Berlin--Chancellor Angela Merkel's government faces growing pressure over claims that Germany helped the United States spy on EU leaders and companies, and that a ministry lied about it.
Analysts expect the popular Merkel to weather the scandal, but her close ally, Interior Minister Thomas de Maiziere, has drawn media and opposition fire over the "BND affair", referring to the foreign spy service.
The core question is whether his ministry misled parliament when, as recently as April 14, it claimed to have no knowledge of alleged US economic spying in Europe, and of Germany's involvement.
German media have reported that US intelligence asked the BND to eavesdrop on the online, phone and other communications not just of terror suspects but also of aviation giant Airbus, the French presidency and EU Commission.

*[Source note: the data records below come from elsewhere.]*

Formula, Symmetry, System, experiment, Method, Remark, Result
CdSnSi2O6, C2/c, -, -, TPSS, -, directionally averaged hole effective mass (harmonic mean) 1.354 mₑ
aluminum nitride, F-43m, on the lattice of GaN, "unstrained AlN (zincblende, F-43m): band gap 5.34 eV", HSE06, -, calculated band gap 4.45 eV
beta-Si3N4, P63/m, at 1.5 GPa, "Si3N4 (P63/m) at ambient pressure: volume 10.39 Å³/atom (150 K, diffraction)", GFN1-xTB (tight binding), -, volume 11.2 Å³ per atom
CaCu2Si2, I4/mmm, -, -, PBE, -, electronic density of states near the Fermi level (within about 0.2 eV) 0.298 states/eV per atom
Al2CTe, R3m, +3% shear strain between [1-100] and [0001], -, PBEsol, without LO-TO splitting, highest-frequency Γ mode without LO–TO splitting 684 1/cm
InTe, P-6m2, -, InTe (Fm-3m): volume 29.22 Å³/atom (diffraction), MACE-MPA-0+D3(BJ) (machine-learned potential), -, volume 35.2 Å³ per atom
CaMnO3, Pm-3m, at 2.5 GPa, -, PBEsol, -, volume 10.1 Å³ per atom
CoTe2, Pa-3, -, CoTe2 (Pnnm): volume 21.60 Å³/atom (diffraction), SevenNet-0 (machine-learned potential), -, volume 21.1 Å³ per atom
greenockite (cadmium sulfide), -, -, -, PET-OMAD-S (machine-learned potential), -, wavenumber of the lowest-lying optical phonon at the Brillouin zone centre (negative if imaginary) 41.05 1/cm
luzonite Ga3AlAs4, P-43m, at 4 GPa, -, rSCAN, -, volume 21.7 Å³ per atom
Sn3SiO8, Cmmm, Pmmm order with 50% unlike pairs, -, MACE-MPA-0+D3(BJ) (machine-learned potential), -, ΔH_f -2.11 eV/atom
Zr2N2O, P2_1/m, +3% biaxial strain in the (001) plane, -, r²SCAN, -, E_strain 29.01 meV/atom; mean biaxial stress (tension positive) 11.72 GPa
AgP2VSe6, C2, -, saturation moment per atom 0.15 μB (isothermal magnetization), PBE+D3(BJ), -, net magnetization 0.20 μB per atom
KH2PO3S, Cm, -, "volume 14.40 Å³/atom (293 K, diffraction)", PET-MAD-S 1.6 (machine-learned potential), -, volume 14.3 Å³ per atom
Al2S3, R-3, -, -, PET-OMat-S (machine-learned potential), -, volume 18.0 Å³ per atom
Ga7AlSb3As5, Cm, -, -, r²SCAN, doubtful: it includes the strain energy of another functional's geometry, ΔH_f -0.36 eV/atom
tungsten molybdenum telluride (WMo3Te8), Pmm2, -, -, optB88-vdW, -, directionally averaged hole effective mass (harmonic mean) 1.377 mₑ
zinc metastannate, Ibam, -, -, mBJ, doubtful, directionally averaged hole effective mass (harmonic mean) 3.944 mₑ
iridium nickel silicide (IrNi3Si8), P4/mmm, -, -, MACE-MPA-0 (machine-learned potential), -, shear modulus (VRH average) 45.87 GPa; Hill-averaged Young's modulus 126.2 GPa; elastic constant C11 226.4 GPa; elastic constant C12 128.3 GPa; elastic constant C13 147.1 GPa; elastic constant C33 226.2 GPa
Hg2SO4, P2/c, "-3% biaxial strain in the (001) plane, other dimensions held", -, r²SCAN+D3(BJ), -, CBM effective mass 0.39 mₑ
zirconium tin nitride (Zr3Sn3N8), R3, -, -, PBEsol, -, CBM effective mass 0.28 mₑ
fluorite titanium dioxide, Fm-3m, -, TiO2 (phase not stated): band gap 3.2 eV (pure), PBEsol, -, calculated band gap 1.08 eV
Ge2Si, I-4m2, -, -, PET-MAD-S 1.6 (machine-learned potential), -, volume 21.9 Å³ per atom
GaAlNP, Pmc2_1, +1.5% biaxial strain in the (001) plane, -, r²SCAN, -, calculated band gap 0.51 eV
ScGe2SbTe5, P3m1, -, -, LDA, doubtful: the gap is so narrow that the bands may be inverted, CBM effective mass 0.18 mₑ
barium lead titanium oxide (BaPbTi2O6), P4/mmm, -, -, PBE, -, a-axis lattice constant 3.993 Å; lattice parameter c 7.974 Å; ρ 7.002 g/cm³; mean nearest-neighbour distance 2.154 Å
PdNiGeSi, Pmc2_1, +1% biaxial strain in the (001) plane, -, PBE, -, volume 14.5 Å³ per atom
vanadium iridium niobium oxide (VIr2NbO8), Imm2, -, -, MACE-MPA-0 (machine-learned potential), doubtful: it relaxed to a cell whose proportions differ from the given one's by over 8%, incompressibility 225 GPa
fcc lead, -, at 1 GPa, Pb (Fm-3m) at ambient pressure: volume 30.32 Å³/atom (diffraction), PET-OMAD-S (machine-learned potential), -, volume 29.3 Å³ per atom
Zn2SeTe, C2/m, -, -, r²SCAN+rVV10, -, electronic density of states near the Fermi level (within about 0.2 eV) 0.238 states/eV per atom
GeSi2O6, C222, +1.5% biaxial strain in the (001) plane, -, PBEsol, -, a-axis lattice constant 5.220 Å; cell length b 9.184 Å; lattice parameter c 5.561 Å; ρ 2.800 g/cm³; mean nearest-neighbour distance 1.634 Å; minimum distance from O to its nearest neighbors 1.619 Å
RbLuS2, R-3m, on the lattice of CsLuS2, -, revPBE+D3(BJ), -, directionally averaged hole effective mass (harmonic mean) 0.534 mₑ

Conservative daily Die Welt said the scandal now "has reached the chancellery", after the mass-circulation Bild newspaper portrayed de Maiziere -- Merkel's former chief-of-staff responsible for overseeing intelligence services -- as a liar, picturing him with a Pinocchio nose.
Bild, which usually supports Merkel, labelled her "hypocritical" for having voiced moral outrage over 2013 revelations that the US National Security Agency (NSA) had listened to her mobile phone.
Merkel's spokesman Steffen Seibert and de Maiziere have denied that the government misled parliament about the surveillance activities, pledging all would be explained behind closed doors to parliamentary panels looking at the secret services.
One opposition member of the secret services committee, Greens party lawmaker Hans-Christian Stroebele, demanded Thursday that Merkel's government come clean on what it knew and when it knew it, charging that "parliamentarians can no longer believe what the government tells them."
"If it is indeed confirmed that her ... friends in Paris were knowingly spied on by the BND ... then things can hardly get any more embarrassing," said Stroebele, a critic of US secret services who has visited fugitive intelligence leaker Edward Snowden in Moscow.